The Criminal Justice (Spent Convictions) Bill 2016

The Criminal Justice (Spent Convictions) Bill 2012 was passed in the Dáil on the 27th January 2016, and passed at final stage in the Seanad on 3rd February 2016. The legislation which could commence as early as April 2016 will become known as the Criminal Justice (Spent Convictions and Certain Disclosures) Act 2016.

 

It will essentially have the effect of allowing certain minor convictions of more than 7 years old to become ‘spent’ and no longer be declared. The Act will benefit people who have old convictions and want to move on with their lives. It removes barriers to employment, education, training, housing and insurance for people who have moved on from past offending behaviour.

 

Under the legislation, when commenced, convictions may be spent after 7 years:

  • Convictions for certain motoring and public order offences received in the District Court, for which the sanction received was less than a 12 month custodial sentence or 24 month suspended sentence not subsequently revoked.
  • One other conviction received in the District or Circuit Court, for which the sanction received was less than a 12 month custodial or 24 month suspended sentence not subsequently revoked.
  • A number of exclusions and conditions apply; convictions for sexual offences are excluded from the scheme.

 

Where a person has a conviction that can be categorised as a spent conviction, they will not be required by law or by any agreement which purports to require the person to disclose the conviction or the circumstances surrounding it to disclose such.
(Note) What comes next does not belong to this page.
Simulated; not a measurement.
{"formula": "BeSnAsP", "space_group": "Cc", "property": "electronic permittivity and Born charges", "method": {"name": "HSE06 perturbation theory, with the ions held, on the structure from r²SCAN", "program": "dft", "known_error": "In our tests of HSE06 on 19 crystals without moments, the electronic permittivity was typically 2% from the measured one, and at worst 35% too low."}, "notes": ["Those differ slightly, which adds to the error of any difference between the runs, and can by itself fail a check.", "The indices and the reflectance, at normal incidence, hold well below the gap and above the vibrations, and the polarisability is by Clausius and Mossotti's relation. A single permittivity is a mean over directions, and the single index and the reflectance follow from the mean electronic permittivity. The principal indices are listed lowest first, and the birefringence is their spread.", "Tensors have x along a and y in the plane of a and b, and a Born tensor is that of the atom at its site's listed position, with a row for each direction of the field.", "The structure's stability wasn't tested in HSE06.", "The values leave out spin–orbit coupling."], "caution": "Some of these results are doubtful; see the notes after them.", "values": {"electronic_permittivity": 10.2, "refractive_index": 3.19, "principal_refractive_indices": [3.121, 3.217, 3.227], "birefringence": 0.107, "reflectance_below_the_gap": 0.273, "electronic_polarisability_Å3_per_formula_unit": 15.1, "electronic_permittivity_tensor": [[10.3, 0, 0.21], [0, 10.4, 0], [0.21, 0, 9.81]], "born_charges_e": [{"site": "Be", "mean": 1.17, "tensor": [[1.11, 0.41, 0.03], [-0.4, 1.1, -0.02], [0.04, -0.03, 1.29]]}, {"site": "Sn", "mean": 2.37, "tensor": [[2.32, 0.5, 0], [-0.5, 2.32, 0.02], [-0.05, 0.02, 2.47]]}, {"site": "As", "mean": -1.58, "tensor": [[-1.54, -0.14, -0.19], [-0.17, -1.53, -0.29], [-0.26, -0.39, -1.65]]}, {"site": "P", "mean": -1.96, "tensor": [[-1.89, 0.12, 0.16], [0.11, -1.89, -0.06], [0.27, -0.18, -2.11]]}]}, "structure": {"cell": {"a": 7.8, "b": 7.793, "c": 6.754, "beta": 125}, "sites": [["Be", "4a", 0, 0.1161, 0], ["Sn", "4a", 0.0118, 0.3711, 0.4994], ["As", "4a", 0.354, 0.152, 0.2493], ["P", "4a", 0.406, 0.4002, 0.7498]], "relaxed_in": "r²SCAN", "starting_structure": "a calculated one from the Open Quantum Materials Database"}, "ground_state": {"method": "r²SCAN", "program": "dft", "energy_above_hull_meV_per_atom": 5, "magnetic_order": "none"}, "notes_on_the_results": {"notes": ["The field's first k-mesh was too coarse, so HSE06's response is from a finer one.", "Where the gap without exact exchange is narrow or closed, as it is here, HSE06's electronic permittivity can be far off.", "The remaining notes are on the crystal's structure and ground state.", "At its size, the gap in r²SCAN is typically 20 to 40% too narrow, by our tests, and can be under half the real one."]}, "run_times": {"this_property": ["HSE06 single point (8 atoms, 60 k-points): 25 s on 16 vCPUs (AMD EPYC).", "HSE06 DFPT permittivity and Born charges with their ground state (8 atoms, 60 k-points): 15 min on 16 vCPUs (AMD EPYC).", "HSE06 DFPT permittivity and Born charges with their ground state (8 atoms, 225 k-points, 360-point k-mesh for the field's response in a reduced basis, 2,016-point k-mesh for the sum of the electric susceptibility, 3×3×3 k-mesh for the exact exchange in that response): 28 min on 32 vCPUs (AMD EPYC).", "r²SCAN DFPT permittivity and Born charges with their ground state (8 atoms, 60 k-points): 40 s on 16 vCPUs (AMD EPYC).", "r²SCAN DFPT permittivity and Born charges with their ground state (8 atoms, 128 k-points, 432-point k-mesh for the density and further k-points of its own for the field's response): 83 s on 16 vCPUs (AMD EPYC).", "Together these used 19 vCPU-hours."]}}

Any offences excluded from vetting disclosures under the National Vetting Bureau (Children and Vulnerable Persons) Act 2012 because they are not relevant should also be spent convictions.

 

This legislation will play a vital role for people in many situations, including those who may have committed a minor offence in their teenage years and that has come back to haunt them later in life, especially in the context of the Garda vetting system.

 

It is regrettable however that the legislation will be of no assistance to people who committed more than one offence (other than minor motoring/public order offences) in the past, no matter how long ago the offences were committed.